I live in the UK in the county of Hertfordshire where I write whenever I find the time. I am the moderator of an online children’s writer critique group and help mentor other writers. I have some of the most awesome hobbies, which include building rockets and telescopes, and I’ve played in quite a few rock bands in my younger days. I was convinced I was going to be a rock star.

Working with young children running a Brownie pack is what inspired me the most to start writing children’s novels, and I have never looked back since. My journey through the world of the writing community has been the most amazing journey I’ve ever undertaken. Writing for children is my passion. I love their sense of humour, their imagination, and most of all, their endearing innocence.

Book Review

Reviewed by Patricia Reding for Readers' Favorite

In The Wrath of Siren by Kurt Chambers, part two of the Truth Teller Series, readers find Charlotte, the Truth Teller, back home with her family, believing her memories of the other realm and of her friend there, Elderfield, to be but dreams. But when the elf, Goffer, provides Elderfield with a pendant that acts as another Gateway between the worlds, Elderfield determines he must warn Charlotte not to revisit his world: the Dark Druid, Siren, is on the move. As luck would have it, upon returning to his realm, Elderfield loses his Gateway. Tragic events follow, the consequences of which are that Elderfield’s Gateway winds up in Siren’s hands. Following the Dark Druid’s visit to Charlotte’s world, he believes he has incapacitated the Truth Teller, making it possible for him to wage a successful war back home. When he attacks the Stronghold, using an army of trolls and the winged beasts known as terrorhawks, inhabitants have little hope for survival. Will Charlotte, the only one capable of stopping Siren, arrive in time? And if she does, will she be able to access the power she will require to save the realm?

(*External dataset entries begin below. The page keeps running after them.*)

Relaxed structures: P63/m Nb3Te4(10-10) on Fm-3m Ag(100)

3 cells of Nb3Te4(10-10) on 13 of Ag(100), with [0001] along [015]; the film is strained by −3.2% and −4.9% in the plane and +3.9% along its normal. The learned potential PET-MAD placed the film on the substrate, for up to three pairs of terminations. DFT then relaxed up to 6 Å on each side of the interface, with the rest of the substrate held and the rest of the film rigid, and the same atoms of each slab alone.

The interface (78 Ag, 36 Nb and 48 Te atoms), relaxed in r2SCAN+rVV10:
162
Lattice="-8.6606 -5.7737 0 5.7737 -8.6606 0 0 0 43.2" pbc="T T F"
Ag -1.446 -12.989 6.648
Ag -4.333 -10.102 6.648
Ag -1.446 -10.102 6.648
Ag 1.441 -10.102 6.648
Ag -7.22 -7.216 6.648
Ag -4.333 -7.216 6.648
Ag -1.446 -7.216 6.648
Ag 1.441 -7.216 6.648
Ag 4.328 -7.216 6.648
Ag -4.333 -4.329 6.648
Ag -1.446 -4.329 6.648
Ag 1.441 -4.329 6.648
Ag -1.446 -1.442 6.648
Ag -2.889 -11.548 8.656
Ag -0.002 -11.548 8.656
Ag -5.776 -8.661 8.656
Ag -2.889 -8.661 8.656
Ag -0.002 -8.661 8.656
Ag 2.885 -8.661 8.656
Ag -5.775 -5.774 8.656
Ag -2.889 -5.774 8.656
Ag -0.002 -5.774 8.656
Ag 2.885 -5.774 8.656
Ag -2.889 -2.887 8.656
Ag -0.002 -2.887 8.656
Ag -0.002 0 8.656
Ag -1.443 -12.989 10.701
Ag -4.33 -10.102 10.701
Ag -1.443 -10.102 10.701
Ag 1.444 -10.102 10.701
Ag -7.216 -7.215 10.701
Ag -4.33 -7.216 10.701
Ag -1.443 -7.215 10.701
Ag 1.444 -7.215 10.701
Ag 4.331 -7.215 10.701
Ag -4.33 -4.329 10.701
Ag -1.443 -4.329 10.701
Ag 1.444 -4.329 10.701
Ag -1.443 -1.442 10.701
Ag -2.906 -11.531 12.732
Ag -0.009 -11.541 12.723
Ag -5.755 -8.668 12.746
Ag -2.882 -8.651 12.729
Ag 2.873 -8.655 12.732
Ag -0.015 -8.641 12.734
Ag -5.762 -5.786 12.718
Ag -2.853 -5.782 12.746
Ag 0.019 -5.776 12.741
Ag 2.867 -5.758 12.734
Ag -2.872 -2.895 12.726
Ag 0.024 -2.891 12.739
Ag 0 0 12.733
Ag -1.449 -12.98 14.724
Ag 1.423 -10.108 14.721
Ag -7.179 -7.202 14.74
Ag 4.294 -7.205 14.725
Ag -4.323 -4.354 14.704
Ag -1.436 -1.462 14.735
Ag -4.334 -10.087 14.783
Ag -1.451 -10.086 14.763
Ag -4.297 -7.219 14.761
Ag -1.42 -7.209 14.802
Ag 1.434 -7.222 14.801
Ag -1.394 -4.329 14.759
Ag 1.46 -4.311 14.799
Ag 0.005 -11.587 16.698
Ag -2.932 -11.495 16.741
Ag 2.886 -8.744 16.718
Ag 5.746 -8.633 16.681
Ag -5.709 -5.786 16.745
Ag -2.904 -2.993 16.691
Ag -2.89 -8.629 16.799
Ag -0.033 -8.626 16.827
Ag -2.827 -5.796 16.833
Ag 2.863 -5.761 16.784
Ag 0.007 -5.707 16.824
Ag 0.118 -2.788 16.816
Ag -5.733 -8.639 16.855
Nb -7.276 -6.457 19.019
Nb -4.44 -4.407 18.973
Nb -1.553 -2.427 19.058
Te -3.011 -12.78 19.275
Te -0.194 -10.733 19.352
Te 2.679 -8.79 19.45
Te -2.106 -4.766 20.427
Te -4.968 -6.683 20.5
Te 0.782 -2.882 20.53
Nb -6.524 -4.365 20.837
Nb -3.662 -2.445 20.86
Nb -0.741 -0.52 20.879
Te -2.107 -11.023 22.582
Te 0.776 -9.094 22.591
Te 3.675 -7.163 22.588
Te -7.588 -5.889 23.085
Te -4.711 -3.967 23.08
Te -1.83 -2.044 23.085
Te -5.284 -9.368 23.191
Te -2.391 -7.446 23.19
Te 0.489 -5.522 23.194
Nb -4.973 -6.693 23.697
Nb -2.095 -4.771 23.701
Nb 0.788 -2.844 23.698
Nb -3.904 -11.453 24.653
Nb -1.017 -9.528 24.653
Nb 1.87 -7.604 24.653
Nb -1.181 -12.385 24.838
Nb 1.705 -10.46 24.838
Nb 4.592 -8.536 24.838
Nb -5.861 -8.493 25.797
Nb -2.974 -6.569 25.797
Nb -0.088 -4.644 25.797
Te -5.553 -5.813 26.295
Te -2.667 -3.889 26.295
Te 0.22 -1.964 26.295
Te -3.24 -9.307 26.424
Te -0.354 -7.383 26.424
Te 2.533 -5.458 26.424
Te -2.961 -12.826 26.918
Te -0.074 -10.902 26.918
Te 2.813 -8.977 26.918
Nb -4.338 -10.782 28.64
Nb -1.452 -8.858 28.64
Nb 1.435 -6.933 28.64
Te -5.889 -8.473 28.928
Te -3.002 -6.549 28.928
Te -0.115 -4.624 28.928
Te -2.086 -11.033 30.236
Te 0.8 -9.108 30.236
Te 3.687 -7.183 30.236
Nb -3.633 -8.722 30.521
Nb -0.746 -6.798 30.521
Nb 2.141 -4.873 30.521
Te -4.955 -6.742 32.362
Te -2.068 -4.817 32.362
Te 0.819 -2.893 32.362
Te -2.331 -13.798 32.658
Te 0.556 -11.874 32.658
Te -4.683 -10.27 32.719
Te 3.443 -9.949 32.658
Te -1.796 -8.345 32.719
Te 1.091 -6.421 32.719
Nb -2.045 -11.098 33.255
Nb 0.842 -9.173 33.255
Nb 3.729 -7.248 33.255
Nb -6.763 -7.159 34.429
Nb -3.876 -5.234 34.429
Nb -0.989 -3.309 34.429
Nb -3.979 -8.2 34.534
Nb -1.093 -6.275 34.534
Nb 1.794 -4.351 34.534
Nb -2.846 -13.026 35.228
Nb 0.041 -11.101 35.228
Nb 2.928 -9.176 35.228
Te -2.517 -10.395 35.979
Te 0.37 -8.47 35.979
Te 3.257 -6.546 35.979
Te -6.096 -5.027 36.288
Te -3.209 -3.102 36.288
Te -0.322 -1.178 36.288
Te -5.778 -8.63 36.567
Te -2.891 -6.705 36.567
Te -0.004 -4.78 36.567

The strained slab of P63/m Nb3Te4(10-10) alone (36 Nb and 48 Te atoms), relaxed in r2SCAN+rVV10:
84
Lattice="-8.6606 -5.7737 0 5.7737 -8.6606 0 0 0 30.72" pbc="T T F"
Nb -7.26 -6.378 6.642
Nb -4.373 -4.453 6.642
Nb -1.487 -2.529 6.642
Te -2.984 -12.792 6.657
Te -0.097 -10.867 6.657
Te 2.79 -8.943 6.657
Te -4.937 -6.734 8.055
Te -2.051 -4.81 8.055
Te 0.836 -2.885 8.055
Nb -6.507 -4.38 8.315
Nb -3.62 -2.455 8.315
Nb -0.733 -0.53 8.315
Te -2.084 -11.025 10.098
Te 0.803 -9.1 10.098
Te 3.69 -7.176 10.098
Te -7.58 -5.894 10.595
Te -4.693 -3.969 10.595
Te -1.806 -2.045 10.595
Te -5.258 -9.382 10.715
Te -2.371 -7.457 10.715
Te 0.516 -5.533 10.715
Nb -4.957 -6.703 11.216
Nb -2.07 -4.779 11.216
Nb 0.817 -2.854 11.216
Nb -3.882 -11.461 12.168
Nb -0.995 -9.536 12.168
Nb 1.892 -7.612 12.168
Nb -1.16 -12.393 12.353
Nb 1.727 -10.469 12.353
Nb 4.614 -8.544 12.353
Nb -5.84 -8.502 13.313
Nb -2.953 -6.577 13.313
Nb -0.066 -4.652 13.313
Te -5.532 -5.822 13.811
Te -2.645 -3.897 13.811
Te 0.242 -1.972 13.811
Te -3.219 -9.315 13.939
Te -0.332 -7.391 13.939
Te 2.555 -5.466 13.939
Te -2.939 -12.834 14.434
Te -0.052 -10.91 14.434
Te 2.835 -8.985 14.434
Nb -4.317 -10.791 16.156
Nb -1.43 -8.866 16.156
Nb 1.457 -6.941 16.156
Te -5.867 -8.482 16.443
Te -2.98 -6.557 16.443
Te -0.093 -4.632 16.443
Te -2.065 -11.041 17.752
Te 0.822 -9.116 17.752
Te 3.709 -7.191 17.752
Nb -3.611 -8.73 18.036
Nb -0.724 -6.806 18.036
Nb 2.163 -4.881 18.036
Te -4.933 -6.75 19.878
Te -2.046 -4.825 19.878
Te 0.841 -2.901 19.878
Te -2.309 -13.806 20.174
Te 0.578 -11.882 20.174
Te -4.661 -10.278 20.234
Te 3.465 -9.957 20.174
Te -1.774 -8.353 20.234
Te 1.112 -6.429 20.234
Nb -2.023 -11.106 20.771
Nb 0.864 -9.181 20.771
Nb 3.751 -7.257 20.771
Nb -6.741 -7.167 21.945
Nb -3.854 -5.242 21.945
Nb -0.967 -3.318 21.945
Nb -3.957 -8.208 22.049
Nb -1.071 -6.284 22.049
Nb 1.816 -4.359 22.049
Nb -2.824 -13.034 22.744
Nb 0.063 -11.109 22.744
Nb 2.95 -9.185 22.744
Te -2.495 -10.403 23.494
Te 0.392 -8.478 23.494
Te 3.279 -6.554 23.494
Te -6.074 -5.035 23.803
Te -3.187 -3.11 23.803
Te -0.3 -1.186 23.803
Te -5.756 -8.638 24.082
Te -2.869 -6.713 24.082
Te 0.017 -4.789 24.082

The interface (78 Ag, 36 Nb and 48 Te atoms), relaxed in r2SCAN+rVV10:
162
Lattice="-8.6606 -5.7737 0 5.7737 -8.6606 0 0 0 43.2" pbc="T T F"
Ag -1.446 -12.989 6.626
Ag -4.333 -10.102 6.626
Ag -1.446 -10.102 6.626
Ag 1.441 -10.102 6.626
Ag -7.22 -7.216 6.626
Ag -4.333 -7.216 6.626
Ag -1.446 -7.216 6.626
Ag 1.441 -7.216 6.626
Ag 4.328 -7.216 6.626
Ag -4.333 -4.329 6.626
Ag -1.446 -4.329 6.626
Ag 1.441 -4.329 6.626
Ag -1.446 -1.442 6.626
Ag -2.889 -11.548 8.633
Ag -0.002 -11.548 8.633
Ag -5.776 -8.661 8.633
Ag -2.889 -8.661 8.633
Ag -0.002 -8.661 8.633
Ag 2.885 -8.661 8.633
Ag -5.775 -5.774 8.633
Ag -2.889 -5.774 8.633
Ag -0.002 -5.774 8.633
Ag 2.885 -5.774 8.633
Ag -2.889 -2.887 8.633
Ag -0.002 -2.887 8.633
Ag -0.002 0 8.633
Ag -1.443 -12.989 10.679
Ag -4.33 -10.102 10.679
Ag -1.443 -10.102 10.679
Ag 1.444 -10.102 10.679
Ag -7.216 -7.215 10.679
Ag -4.33 -7.216 10.679
Ag -1.443 -7.215 10.679
Ag 1.444 -7.215 10.679
Ag 4.331 -7.215 10.679
Ag -4.33 -4.329 10.679
Ag -1.443 -4.329 10.679
Ag 1.444 -4.329 10.679
Ag -1.443 -1.442 10.679
Ag -2.871 -11.567 12.711
Ag 0.002 -11.54 12.721
Ag -5.773 -8.656 12.701
Ag -2.876 -8.674 12.703
Ag 0.025 -8.684 12.714
Ag 2.898 -8.662 12.717
Ag 5.755 -8.651 12.72
Ag -2.897 -5.757 12.7
Ag 0.004 -5.78 12.701
Ag 2.908 -5.796 12.71
Ag -5.795 -5.748 12.705
Ag -2.909 -2.868 12.714
Ag -0.025 -2.865 12.704
Ag -4.303 -10.143 14.704
Ag 1.486 -7.257 14.738
Ag -7.266 -7.186 14.725
Ag -4.341 -7.178 14.694
Ag -1.44 -7.236 14.68
Ag -1.489 -4.29 14.72
Ag 1.436 -4.323 14.672
Ag -1.456 -12.983 14.78
Ag -1.407 -10.144 14.764
Ag 1.466 -10.107 14.799
Ag 4.358 -7.245 14.806
Ag -4.36 -4.297 14.77
Ag -1.473 -1.417 14.798
Ag -2.866 -8.683 16.622
Ag -5.777 -8.641 16.591
Ag 0.005 -5.795 16.555
Ag -5.811 -5.766 16.733
Ag 2.907 -5.773 16.735
Ag -2.899 -5.738 16.724
Ag -0.012 -2.897 16.726
Ag -2.872 -11.565 16.82
Ag 0.02 -8.69 16.775
Ag -0.016 -11.567 16.908
Ag 2.889 -8.64 16.908
Ag 5.75 -8.649 16.926
Ag -2.925 -2.819 16.853
Te -6.03 -9.586 19.193
Te -3.146 -7.647 19.191
Te -0.277 -5.733 19.232
Te -3.457 -4.068 19.422
Te -0.563 -2.147 19.436
Te -6.346 -5.99 19.466
Te -2.795 -11.308 19.699
Te 0.088 -9.393 19.67
Te 2.982 -7.466 19.668
Nb -3.122 -13.952 20.373
Nb -0.231 -12.027 20.381
Nb 2.652 -10.112 20.366
Nb -4.235 -9.152 21.205
Nb -1.364 -7.242 21.215
Nb 1.538 -5.301 21.207
Nb -7.018 -8.131 21.311
Nb -4.13 -6.206 21.315
Nb -1.25 -4.268 21.318
Nb -2.281 -12.102 22.42
Nb 0.604 -10.173 22.406
Nb 3.489 -8.248 22.4
Te -4.909 -11.283 22.969
Te -2.024 -9.362 22.974
Te 0.863 -7.433 22.968
Te -8.353 -6.127 22.96
Te -5.459 -4.199 22.968
Te -2.578 -2.27 22.958
Te -5.196 -7.729 23.386
Te -2.308 -5.803 23.389
Te 0.58 -3.882 23.388
Nb -3.859 -9.731 25.179
Nb -0.972 -7.806 25.179
Nb 1.915 -5.882 25.179
Te -2.324 -12.05 25.466
Te 0.563 -10.126 25.466
Te 3.45 -8.201 25.466
Te -6.11 -9.48 26.775
Te -3.223 -7.556 26.775
Te -0.337 -5.631 26.775
Nb -4.572 -11.797 27.059
Nb -1.685 -9.872 27.059
Nb 1.201 -7.947 27.059
Te -3.222 -13.851 28.786
Te -0.335 -11.927 28.786
Te 2.552 -10.002 28.786
Te -3.472 -10.317 29.277
Te -0.585 -8.392 29.277
Te 2.302 -6.468 29.277
Te -5.807 -6.835 29.407
Te -2.92 -4.911 29.407
Te -0.033 -2.986 29.407
Nb -6.101 -9.508 29.905
Nb -3.214 -7.584 29.905
Nb -0.327 -5.659 29.905
Nb -1.423 -13.402 30.865
Nb 1.464 -11.477 30.865
Nb 4.35 -9.553 30.865
Nb -4.124 -12.455 31.05
Nb -1.237 -10.531 31.05
Nb 1.65 -8.606 31.05
Nb -5.236 -7.679 32.014
Nb -2.349 -5.755 32.014
Nb 0.538 -3.83 32.014
Te -5.538 -10.349 32.523
Te -2.652 -8.424 32.523
Te 0.235 -6.5 32.523
Te -7.858 -6.87 32.648
Te -4.972 -4.946 32.648
Te -2.085 -3.021 32.648
Te -2.354 -11.992 33.118
Te 0.533 -10.067 33.118
Te 3.42 -8.143 33.118
Nb -6.754 -5.4 34.908
Nb -3.867 -3.475 34.908
Nb -0.98 -1.55 34.908
Te -5.167 -7.781 35.196
Te -2.281 -5.856 35.196
Te 0.606 -3.932 35.196
Te -3.259 -13.775 36.577
Te -0.372 -11.85 36.577
Te 2.515 -9.926 36.577
Nb -7.53 -7.358 36.569
Nb -4.644 -5.434 36.569
Nb -1.757 -3.509 36.569

The strained slab of P63/m Nb3Te4(10-10) alone (36 Nb and 48 Te atoms), relaxed in r2SCAN+rVV10:
84
Lattice="-8.6606 -5.7737 0 5.7737 -8.6606 0 0 0 30.72" pbc="T T F"
Te -6.048 -9.586 6.603
Te -3.161 -7.661 6.603
Te -0.275 -5.737 6.603
Te -6.347 -6.012 6.922
Te -3.46 -4.087 6.922
Te -0.573 -2.163 6.922
Te -2.77 -11.376 7.27
Te 0.117 -9.452 7.27
Te 3.003 -7.527 7.27
Nb -3.094 -14.019 7.986
Nb -0.207 -12.094 7.985
Nb 2.68 -10.17 7.985
Nb -4.225 -9.193 8.647
Nb -1.338 -7.269 8.647
Nb 1.549 -5.344 8.647
Nb -7.006 -8.149 8.752
Nb -4.12 -6.225 8.752
Nb -1.233 -4.3 8.752
Nb -2.27 -12.128 9.974
Nb 0.617 -10.203 9.974
Nb 3.504 -8.278 9.974
Te -4.913 -11.29 10.462
Te -2.026 -9.365 10.462
Te 0.861 -7.441 10.462
Te -8.327 -6.17 10.56
Te -5.44 -4.245 10.56
Te -2.554 -2.32 10.56
Te -5.179 -7.762 10.826
Te -2.292 -5.838 10.826
Te 0.594 -3.913 10.826
Nb -3.875 -9.714 12.683
Nb -0.988 -7.789 12.683
Nb 1.899 -5.865 12.683
Te -2.34 -12.033 12.97
Te 0.547 -10.109 12.97
Te 3.434 -8.184 12.97
Te -6.127 -9.463 14.279
Te -3.24 -7.539 14.279
Te -0.353 -5.614 14.279
Nb -4.589 -11.78 14.564
Nb -1.702 -9.855 14.564
Nb 1.185 -7.931 14.564
Te -3.238 -13.834 16.29
Te -0.351 -11.91 16.29
Te 2.536 -9.985 16.29
Te -3.489 -10.3 16.781
Te -0.602 -8.375 16.781
Te 2.285 -6.451 16.781
Te -5.823 -6.818 16.911
Te -2.936 -4.894 16.911
Te -0.049 -2.969 16.911
Nb -6.118 -9.491 17.409
Nb -3.231 -7.567 17.409
Nb -0.344 -5.642 17.409
Nb -1.44 -13.385 18.37
Nb 1.447 -11.46 18.37
Nb 4.334 -9.536 18.37
Nb -4.14 -12.438 18.554
Nb -1.253 -10.514 18.554
Nb 1.633 -8.589 18.554
Nb -5.252 -7.662 19.518
Nb -2.366 -5.738 19.518
Nb 0.521 -3.813 19.518
Te -5.555 -10.332 20.027
Te -2.668 -8.407 20.027
Te 0.219 -6.482 20.027
Te -7.875 -6.853 20.152
Te -4.988 -4.929 20.152
Te -2.101 -3.004 20.152
Te -2.37 -11.975 20.622
Te 0.517 -10.05 20.622
Te 3.404 -8.126 20.622
Nb -6.77 -5.383 22.413
Nb -3.883 -3.458 22.413
Nb -0.997 -1.533 22.413
Te -5.184 -7.764 22.7
Te -2.297 -5.839 22.7
Te 0.59 -3.915 22.7
Te -3.275 -13.758 24.082
Te -0.388 -11.833 24.082
Te 2.499 -9.909 24.082
Nb -7.547 -7.341 24.073
Nb -4.66 -5.417 24.073
Nb -1.773 -3.492 24.073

Kurt Chambers provides young readers with a decidedly “grown up” story. By that I mean that his writing is solid and his word choices are meaningful. Too often, stories for young readers lack these things, succumbing to the use of slang and allowing the rules of grammar to go by the wayside. Not so with Chambers. Young readers also will experience a bit of the terror and violence typical of a more grown up story, yet the author does not dally with these issues, nor is he too graphic. Rather, he uses them to add credibility to his tale. Chambers develops characters that middle-graders are likely to identify with or to fear, as the case may be. Along the way, they will learn the value of friendship, the worth of heroes, and the importance of discovering that sometimes those different from them in some ways might also be like them in others, as the search for freedom and goodness is largely a universal one.